The world’s deepest underwater sinkhole was discovered in the South China Sea. Researchers named it the ‘Dragon Hole’.
Researchers from China revealed that the limestone cave is 300.89 metres (987 feet) deep, which is nearly the height of the 1,003-foot-tall skyscraper, The Shard.
The world’s deepest underwater sinkhole was thought to be the Dean’s Blue Hole in Bahamas, which measures 202 metres (663 feet) deep, before Chinese researchers made the announcement on July 22.
The underwater sinkhole is located at 16.31 degrees north latitude and 111.46 degrees east longitude under the surface of the South China sea, according to China Radio International.
It’s situated near the disputed Paracel Islands, also known as the Xisha in Chinese and Hoàng Sa in Vietnamese.
Underwater sinkholes are also known as blue holes.
Chinese experts measured the dimensions of the blue hole during field research between August, 2015, and June, 2016, according to state-run Huanqiu.com.
With the help of equipment including sonar scanners, deep-sea current metres, underwater robots and underwater cameras, they found out the sinkhole is 300.89 metres (987 feet) in depth.
They also measured the width of the sinkhole, which is 130 metres (426 feet) at the entrance and about 36 metres (118 feet) at the bottom.
Experts said they had also discovered about 20 marine species in the cave.
In general, sinkholes form in limestone rocks and are caused by the passage of weakly acidic rainwater, according to Dr Mark Cowley from ListersGeo, a UK-based geo-technical and geo-environmental consultancy.
Limestone, a calcium-carbonate rich rock, is highly susceptible to dissolution by water containing carbon dioxide, said Dr Cowley.
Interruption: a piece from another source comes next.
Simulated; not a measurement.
{"formula": "PrY3S6", "space_group": "P2_1/m", "property": "lattice thermal conductivity", "of": {"temperature_K": 300}, "method": {"name": "the phonons' Boltzmann equation with three-phonon, four-phonon and isotope scattering, and wave-like tunnelling between branches, on forces from r²SCAN", "program": "Our DFT code, phono3py 4.13 and FourPhonon 1.3, with our own scripts for the force constants", "known_error": "In our test of r²SCAN near 300 K on 44 crystals that are bonded in three dimensions, it lay typically 13% above single crystals' measured values and 50% above polycrystals', and one in ten was off by a factor of 2."}, "notes": ["The crystal is taken as perfectly ordered, and any mixing of its elements on one kind of site, as in a solid solution, would usually lower the conductivity, and greatly if their masses differ widely.", "The conductivity is a mean over directions, for the perfect lattice as it is at 0 K, whether or not that survives to this temperature.", "The force constants were fitted to the forces in 70 randomly displaced supercells, with Born charges found by perturbation theory in our DFT code with r²SCAN.", "The strongest bonds set the cubic forces' share, which says little of a loosely held atom.", "The carriers' medians are weighted by the heat that each mode carries, and that of the free path needn't be the product of the other two. These medians follow whichever modes still carry the heat, so more scattering can raise them.", "Branches are counted from the lowest at each wavevector.", "The phonons' mesh has 325 wavevectors, and a listed mode's share of the heat is that of all its equivalent wavevectors together. The modes nearest Γ also stand for the longer waves that the mesh misses, so their shares, and those of the lowest frequencies, depend on the mesh.", "Tunnelling between branches is in the conductivity, and is left out of the shares of the heat and of the medians.", "The 4f levels of Pr, which scatter phonons and hold heat in a real crystal, are left out.", "An element's sites are numbered in the order in which the structure lists them.", "Wavevectors q are in the reciprocal axes of the conventional cell.", "Our tests of these vibrations against measurement had no crystal with a partly filled 4f shell in the core.", "The remaining notes are on the crystal's structure and ground state.", "Pr is calculated as trivalent, with its 4f electrons held in the core, so their moment and levels are left out. Its PAW file is pslibrary's, regenerated with an added f projector that was set by agreement with VASP.", "The gap in r²SCAN is typically 20 to 30% too narrow, by our tests."], "values": {"conductivity_W_per_m_K": 3.5, "conductivity_by_axis_W_per_m_K": {"a": 2.5, "b": 4.7, "c": 3.2}, "principal_conductivities_W_per_m_K": [2.5, 3.3, 4.7], "isotopically_pure_conductivity_W_per_m_K": 3.5, "conductivity_in_100_nm_grains_W_per_m_K": 2.4, "conductivity_by_axis_within_one_100_nm_grain_W_per_m_K": {"a": 1.6, "b": 3.5, "c": 2.1}, "frequency_below_which_heat_is_carried_in_100_nm_grains_cm-1": {"50%": 66, "90%": 142}, "percent_of_heat_by_the_lowest_three_branches_in_100_nm_grains": 49, "lattice_thermal_diffusivity_mm2_per_s": 2.2, "isochoric_heat_capacity_MJ_per_m3_K": 1.6, "heat_carriers": {"median_free_path_nm": 35, "median_speed_km_per_s": 2.6, "median_lifetime_ps": 14, "percent_of_heat_capacity_that_carries_half_the_heat": 0.89}, "frequency_below_which_heat_is_carried_cm-1": {"50%": 50, "90%": 123}, "percent_of_heat_by_frequency_cm-1": {"0 to 20": 8, "20 to 40": 28, "40 to 60": 24, "60 to 80": 14, "80 to 100": 8, "100 to 120": 7, "120 to 140": 4, "140 to 160": 2, "160 to 180": 1, "over 180": 4}, "percent_of_heat_by_branch": {"1": 18, "2": 23, "3": 22, "4": 4, "5": 3, "6": 4, "7 to 60": 26}, "modes_that_carry_the_most_heat": [{"branch": 3, "at": "q = (0, 1/13, 0)", "equivalent_wavevectors": 2, "frequency_cm-1": 36, "speed_km_per_s": 5.5, "lifetime_ps": 41, "percent_of_heat": 4.0}, {"branch": 3, "at": "q = (0, 0, 1/5)", "equivalent_wavevectors": 2, "frequency_cm-1": 35, "speed_km_per_s": 5.6, "lifetime_ps": 42, "percent_of_heat": 3.7}, {"branch": 3, "at": "q = (0, 1/13, 1/5)", "equivalent_wavevectors": 4, "frequency_cm-1": 49, "speed_km_per_s": 5.2, "lifetime_ps": 19, "percent_of_heat": 2.6}, {"branch": 3, "at": "q = (1/5, 0, 0)", "equivalent_wavevectors": 2, "frequency_cm-1": 34, "speed_km_per_s": 5.2, "lifetime_ps": 31, "percent_of_heat": 2.5}, {"branch": 1, "at": "q = (0, 0, 1/5)", "equivalent_wavevectors": 2, "frequency_cm-1": 18, "speed_km_per_s": 3.0, "lifetime_ps": 87, "percent_of_heat": 2.2}, {"branch": 2, "at": "q = (0, 1/13, 1/5)", "equivalent_wavevectors": 4, "frequency_cm-1": 28, "speed_km_per_s": 3.0, "lifetime_ps": 42, "percent_of_heat": 2.0}, {"branch": 2, "at": "q = (1/5, 1/13, 0)", "equivalent_wavevectors": 4, "frequency_cm-1": 29, "speed_km_per_s": 3.1, "lifetime_ps": 40, "percent_of_heat": 2.0}, {"branch": 3, "at": "q = (1/5, 1/13, 0)", "equivalent_wavevectors": 4, "frequency_cm-1": 45, "speed_km_per_s": 4.7, "lifetime_ps": 17, "percent_of_heat": 1.9}], "heat_capacity_weighted_anharmonic_linewidth_percent_of_frequency": 1.5, "cubic_forces_at_classical_thermal_displacements_percent_of_harmonic": 17, "four_phonon_percent_of_heat_carrying_phonons_scattering": 4, "tunnelling_percent_of_conductivity": 7}, "structure": {"cell": {"a": 11.099, "b": 4.003, "c": 11.377, "beta": 108.72}, "sites": [["Pr", "2e", 0.0493, 0.25, 0.1947], ["Y", "2e", 0.1616, 0.25, 0.5867], ["Y", "2e", 0.441, 0.25, 0.3325], ["Y", "2e", 0.6803, 0.25, 0.0023], ["S", "2e", 0.118, 0.25, 0.963], ["S", "2e", 0.3951, 0.25, 0.5586], ["S", "2e", 0.4774, 0.25, 0.1114], ["S", "2e", 0.7349, 0.25, 0.7723], ["S", "2e", 0.8038, 0.25, 0.2515], ["S", "2e", 0.9181, 0.25, 0.5937]], "relaxed_in": "r²SCAN", "starting_structure": "a calculated one from the Materials Project"}, "ground_state": {"method": "r²SCAN", "program": "our DFT code", "energy_above_hull_meV_per_atom": 0, "magnetic_order_without_4f_moments": "none"}, "notes_on_the_results": {"notes": ["The direction of the lowest principal value lies 1° from a.", "The conductivity would be 4% higher without four-phonon scattering, and 1% lower in the relaxation-time approximation.", "Our own correction for the longest sound waves, which phono3py's mesh samples poorly, gives 14% of the conductivity.", "The grains' walls are taken to scatter every phonon. The conductivity in grains includes 0.24 W/(m K) of tunnelling, which was calculated again with the walls' scattering added to the modes' widths. The values by axis within one grain include tunnelling.", "Tunnelling isn't calculated again for the mean values without four-phonon scattering and with one isotope of each element, but is held at 0.23 W/(m K).", "By the fitted force constants, the lowest optical mode at Γ is 52 cm⁻¹, moving the atoms mostly along b, with 66% of its kinetic energy on Y (33% on Y1 and 20% on Y3) and 30% on S; and the lowest mode of the waves that double the cell, at q = (1/2, 0, 0), is 31 cm⁻¹, moving the atoms mostly along b, with 39% of its kinetic energy on Y (34% on Y1), 32% on Pr and 29% on S (11% on S5 and 10% on S6). Under 40 cm⁻¹ the fit can be off by tens of cm⁻¹, and can hide a weak instability. A mode can be low because its atoms are heavy, so these shares needn't show which atom is held most loosely.", "A separate calculation of its harmonic spectrum, by frozen waves, found no imaginary mode at its own wavevectors."]}, "run_times": {"this_property": ["Drawing of randomly displaced supercells: 2 s on 4 vCPUs (AMD EPYC).", "Our DFT code, r²SCAN single point, 74 runs: from 11 s (80 atoms, 4 k-points) to 50 s (100 atoms, 2×2×2 k-mesh) on 16 vCPUs (AMD EPYC), summing to 30 min.", "Our DFT code, r²SCAN DFPT permittivity and Born charges with their ground state (20 atoms, 48 k-points, 336-point k-mesh for the field's response in a reduced basis): 10 min on 16 vCPUs (AMD EPYC).", "phono3py and FourPhonon, phonon Boltzmann transport with three-phonon scattering and randomly sampled four-phonon processes, after a fit of force constants to given forces (20 atoms, 325 three-phonon q-points): 7.4 min on 16 vCPUs (AMD EPYC).", "Together these used 13 vCPU-hours."]}}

This dissolution can create three common types of features within the limestone, grouped together under the generic term ‘dissolution features’.
These features include sinkholes, solution pipes and swallow holes.
Sinkholes are depressions at the ground surface caused by the collapse of overlying chalk or superficial deposits into underground voids created by dissolution.
Their shapes and sizes depend on the features of the underlying voids.